* _What the exercise asks_:
Using the email about unethical tech writing, answer these:
(a) How many incidents does the sender of the May 12, 2003 message say pop to mind?
(b) What did the "powers-that-be" say would follow within weeks?
(c) How soon after release did the developers find that the program could not be made to do what was claimed?

* _Excerpted text_:
◆ ◆ ◆ ◆ ◆ ◆ ◆

Re: Who cares about ethics?

Subject: Re: Who cares about ethics?
From: Doc <doc -at- vertext -dot- org>
To: "TECHWR-L" <techwr-l -at- lists -dot- raycomm -dot- com>
Date: Mon, 12 May 2003 01:14:16 -0400


On Fri, 11 Apr 2003 09:12:03 -0600, "Paul Strasser"
<paul -dot- strasser -at- windsor-tech -dot- com> wrote:

>So what are some examples of truly unethical tech writing? Have any of you
>been asked to do something in your writing you knew was wrong? What was it,
>and how did you handle it?

Two incidents pop to mind, neither of which I could do much about.

A product I was documenting had made a claim in the marketing
materials that the developers were unable to make good on. It was a
significant selling point and featured highly in the promotional
literature.

I felt strongly that the marketing material should be pulled. In the
absence of that I felt that the documentation should be clear that the
program did not actually do what we claimed. I was overruled by the
"powers-that-be" who said that a fix would follow within weeks that
would make it work as claimed.

I disagreed, but under direct orders left the bogus material in place.
Within a week of release the developers found that it was not possible
to make the program do what we claimed, and that the fix would never
happen.

◆ ◆ ◆ ◆ ◆ ◆ ◆

* _Source information_:
Approximate values from a learned model for known or invented materials (not first-principles results):

crystal & space group & case & functional & result \\
\hline
LiAc$_{6}$Pa$_{3}$O$_{17}$ & Cm & - & ML-r2SCAN & highest Γ-point LO phonon wavenumber 670 cm^-1 \\
Ba$_{5}$GeBi$_{2}$ & Pnma & - & ML-r²SCAN+rVV10 shifted to the HSE06 gap & refractive-index anisotropy at 589 nm 0.42 \\
GaAl2 & I4/mmm & (101) surface & ML-r2SCAN & mean of the two principal surface stresses (tension positive) 1.50 N/m \\
ordered LaSbBr$_{1.5}$Cl$_{1.5}$O & P$\bar{1}$ & - & ML-r2SCAN & cohesive energy (E$_{coh}$) 4.29 eV/atom \\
1. Ga5Al3Sb4As4 (P-4): ML-DFT (r2SCAN) optical dielectric constant 11.7
2. GaPt2Zr2Sb (I-42d): ML-hybrid DFT (HSE06) optical dielectric constant 15.3
3. Ca3AsN (C2/m): ML-hybrid DFT (HSE06) optical dielectric constant 6.97
4. WNi3CO9 (P21/c): ML-HSE06, on the structure from r2SCAN+U optical dielectric constant 4.09
5. Ba2YF7 (P21/c): ML-DFT (r2SCAN) optical dielectric constant 2.41
6. Sr4OI6 (P63mc): ML-r2SCAN and r2SCAN+rVV10 optical dielectric constant 3.91
7. TiY2Li3S6 (C222): ML-hybrid DFT (HSE06) optical dielectric constant 5.54
8. Tl2Rb3Ge5F15 (R3m): ML-PBEsol+U optical dielectric constant 2.79
9. MnSn5O8 (F-43m): ML-PBEsol+U optical dielectric constant 5.79
10. RbLaLi2B2Se6 (P-3): ML-hybrid DFT (HSE06) optical dielectric constant 4.16
11. Ba3HfIn2Te5O8 (Pnma): ML-DFT (r2SCAN) high-frequency dielectric constant ε∞ (r2SCAN) 6.38
12. Ga9Tl3O2S13 (P-6): ML-DFT (r2SCAN) high-frequency dielectric constant ε∞ (r2SCAN) 5.45
13. B13C3N12 (P-3m1): ML-DFT (r2SCAN) optical dielectric constant 5.13
14. CuTaO3 (R3c): ML-DFT (r2SCAN) high-frequency dielectric constant ε∞ (r2SCAN) 7.63
15. Na3Cd2SbO6 (Fddd): ML-DFT (r2SCAN) high-frequency dielectric constant ε∞ (r2SCAN) 3.59
16. TcMg4K4PoO12 (C2/c): ML-DFT (r2SCAN) high-frequency dielectric constant ε∞ (r2SCAN) 4.00
17. SbO2F (Cc): ML-DFT (r2SCAN) high-frequency dielectric constant ε∞ (r2SCAN) 3.64
18. TaCuBa2O6 (Fm-3m): ML-hybrid DFT (HSE06) optical dielectric constant 7.06
19. RuTiF6 (P1): ML-DFT (r2SCAN) high-frequency dielectric constant ε∞ (r2SCAN) 4.50
20. Cu4VUGeO11 (P-42m): ML-hybrid DFT (HSE06) optical dielectric constant 4.35
21. Ba4GeSiS8 (Pmc21): ML-hybrid DFT (HSE06) optical dielectric constant 4.56
22. Zn(BrO3)2 (P21): ML-DFT (r2SCAN) optical dielectric constant 3.25
23. Fr2KBa3Sb3P (C2/c): ML-r2SCAN and r2SCAN+rVV10 optical dielectric constant 7.36
24. InCdAsS (R3m): ML-hybrid DFT (HSE06) optical dielectric constant 7.87
25. C12H13N3S (P-1): ML-hybrid DFT (HSE06) optical dielectric constant 3.06
26. NbTi2Pm2AsO12 (P-1): ML-DFT (r2SCAN) high-frequency dielectric constant ε∞ (r2SCAN) 4.71
27. Ca2BiInO6 (P21/c): ML-hybrid DFT (HSE06) optical dielectric constant 4.28
28. MoV2TiO10 (Pmn21): ML-HSE06, on the structure from r2SCANh high-frequency dielectric constant (HSE06) 4.40
29. Ca3Cd3Te7S5 (Pmc21): ML-hybrid DFT (HSE06) optical dielectric constant 7.78
30. Sc3La2Cl5O5 (Pmmn): ML-DFT (r2SCAN) high-frequency dielectric constant ε∞ (r2SCAN) 3.75
31. SnSi3O8 (Immm): ML-DFT (r2SCAN) optical dielectric constant 3.51
32. LaBa2KF8 (I4/mmm): ML-hybrid DFT (HSE06) optical dielectric constant 2.17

| compound | theory | remark | valence offset (film less substrate) [eV] |
|---|---|---|---|
| P-421m barium triselenide (001)/Imm2 SrSi6N8(010) junction | ML-r2SCAN+rVV10 with HSE06 band edges | - | 0.6 |
| Fm-3m barium fluoride (111)/Pnma neodymium orthoborate (100) junction, lattice match 2 | ML-r2SCAN+rVV10 with HSE06 band edges | 4f levels left out | -2.4 |
| I41/a barium tungstate (001)/P21/c zirconia(11-1) junction | ML-r2SCAN+rVV10 with HSE06 band edges | - | -1.0 |
| Pnma Cd2GeAs4(100) on Pmn21 Cu2CdSiS4(010) | ML-r2SCAN+rVV10 with HSE06 band edges | - | 0.9 |
| Fm-3m tin telluride (100)/I-42m Cu2CdSiTe4(001) junction | ML-r2SCAN+rVV10 with HSE06 band edges | - | 0.6 |
| P4mm PbTiO3(100) on Pm-3m CsCl(110) | ML-r2SCAN+rVV10 with HSE06 band edges | - | 1.4 |
| I-42d copper aluminum disulfide (101)/Cm ScAl3N4(010) [wurtzite (11-20)] junction | ML-r2SCAN+rVV10 with HSE06 band edges | - | 1.1 |
| Pca21 ZrO2(210) on R-3m Sb2Te3(0001) | ML-r2SCAN+rVV10 with HSE06 band edges | - | -2.5 |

crystal; space group; method; interband ε2 at 1.5 eV
LaPdSrN; P4/nmm; ML-r2SCAN meta-GGA; 11.2
Ba2 Ni2 Zn3; C2/m, No. 12; ML-r2SCAN meta-GGA; 19.0
Ca6 Cu2 Nb1; Fmmm, No. 69; ML-r2SCAN meta-GGA; 19.0
Pd1 Rh2 Sc4 Zn1; R-3m, No. 166; ML-r2SCAN meta-GGA; 9.0
Ge2 Nb1 Th5; P-4m2, No. 115; ML-r2SCAN meta-GGA; 37.9
Mg12Al2In6BAu2; Cm; ML-r2SCAN meta-GGA; 42.3
SrCaAu4; Immm; ML-r2SCAN meta-GGA; 7.5
LaAs2; Pnma; ML-r2SCAN meta-GGA; 10.7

Estimates, from a fitted model

For each compound: ML-estimated bandgap [eV]; ML-estimated formation enthalpy [eV/atom]
Mg6Si2Pb3S16: 2.44 -1.1
Na1.9K0.1S: 2.65 -1.3
Y2NiS4: 1.30 -1.8
Mg2Ta0.4Nb0.6N3: 2.35 -1.3
Pr(SmS2)3: 2.14 -2.4
NdNb0.9Sb0.1O4: 4.48 -3.3
PrNdSe3: 1.58 -2.2
Zn0.3Cd2.7P2: 0.79 -0.22
LiMgBr3 [P63/mmc]: 6.43 -1.8
Ca0.01Sr0.99Ru2O6: 0.37 -1.6
Na2InGaTe4: 1.38 -0.70
KB3As2O10 [I41/a, #88]: 5.10 -2.1
Cs3Dy2Br9: 5.07 -2.2
LaTlCrFeO6: 1.45 -2.2
ScTlS1.4O0.6: 1.69 -1.9
NaIn0.5Cr0.5Te2: 0.84 -0.65
Cs0.15Tl0.85F: 3.84 -1.9
Ge2S3: 2.44 -0.42
Lu0.78Dy0.22VO4: 3.66 -3.1
Rb3VSe4: 1.83 -1.2
Eu3MoO6Cl3 [P63/m, #176]: 2.45 -2.9
Ca0.2Mg0.8As0.02O: 5.61 -3.1
Ba1.5Ca0.5CdSb2: 0.69 -0.9
La3AgGe0.92Sn0.08Se7: 1.95 -1.6
TeN2 [Pa-3, #205]: 2.44 0.71
Cu0.95K0.05BiSCl2: 1.27 -0.74
Mg10Ge16(B2O17)3: 5.67 -2.4
Ba2NaCu3O5: 1.02 -1.7
ZnIn2Se1.7Te2.3: 1.54 -0.57
TmSbS4: 1.84 -1.0
Sr3Tm2O5H2: 4.13 -2.9
Zn3LiSn2O6: 2.79 -1.7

# Learned estimates of DFT results

When monoclinic KCa₃TaTlRuO₉ in C2, No. 5 is calculated with ML-r2SCAN, the highest electromechanical coupling k² in the thickness-shear mode is 2.2 %. When monoclinic Sr₆Ga₆Ge₅N₁₁ in C2, No. 5 is calculated with ML-r2SCAN, the volumetric mass density is 5.26 g/cm^3. When monoclinic C₁₆H₁₇N in P2₁, No. 4 is calculated with ML-r²SCAN+rVV10 shifted to the HSE06 gap, the Abbe number V_d is 21.9. We ran ML-r2SCAN on LaTi4Cu in P-6m2 and found that its spin polarisation P(E_F) is -2 %. We ran ML-r2SCAN on monoclinic Sc₂RhSn₂ in C2/m, No. 12 and found that its elastic stiffness C11 is 138 GPa. We ran ML-r²SCAN+rVV10 on trigonal Cr₃Se₂ in P31m, No. 157 and found that its volume-normalised absorption cross-section of a small spherical particle in water over 700–1350 nm is 6.82 μm²/μm³. When hexagonal Ru₁₂CO₃ in P6₃22, No. 182 is calculated with ML-r2SCAN, the −ε′/ε″ (633 nm) is 0.19. We ran ML-r²SCAN+rVV10 and HSE06 on triclinic PtB₂₆N₂₇ in P1, No. 1 and found that its total infrared intensity is 32552 km/mol.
Estimates, from a fitted model

# ML-estimated average volume per atom [Å^3]; ML-estimated formation enthalpy [eV per atom]
YbCd2 = 25.6 -0.35
V2Fe3Ge3O12 = 10.71 -2.00
K2CaN = 34.5 -0.35
Ba4FeNbO8 = 15.80 -2.93
Gd12Fe2Cu2P11 = 21.3 -1.36
Co0.75Ni0.25Bi3 = 25.9 0.04
MnAsH7C3NO5 (P21/c) = 10.23 -0.76
SnH4C5N3O2 = 11.82 -0.20
Na3TlF6 = 13.86 -2.57
Ca0.4P0.6Pt = 16.91 -0.89
ordered As0.8Sb0.2Sr = 31.1 -1.16
Al2H4Si2Br2O9F2 = 12.06 -2.28
TiVF6 = 13.99 -3.43
Li2SnIrS4 = 20.0 -0.89
Tb9Sb5N5 = 22.4 -1.46
Rb4P2O7 = 18.30 -2.55
PHO2F2 = 12.63 -2.18
WSr3S2O4 = 18.01 -2.67
LiZrSN (Pnma, no. 62) = 14.82 -1.74
CuH9Ga0.24C3.76SCl (P2_1/c, no. 14) = 10.76 -0.13
Na5Rh2MnF15 = 12.63 -2.51
Cs4Na3Ti3MnF21 = 16.30 -3.39
K2InSi3HO9 = 13.64 -2.62
MnAgP2O7 = 11.88 -2.11
SmIO = 24.8 -2.99
K2In3CuS6 (C2/c, no. 15) = 25.6 -0.96
Rh4S4Cl3O4F2 = 17.29 -0.95
Ca2TiGe4H2Sb2O16 = 12.87 -2.12
MnTe4Ir (Pmn2_1, no. 31) = 25.0 -0.35
Ce3Cu4Ge4 (Immm, no. 71) = 19.14 -0.64
Ba2Si2PO8 = 14.89 -3.26
Zr0.82Y0.18O1.893 = 12.01 -3.80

◆ ◆ ◆ ◆ ◆ ◆ ◆

* _Result_:
(a) Two.
(b) A fix that would make the program work as claimed.
(c) Within a week.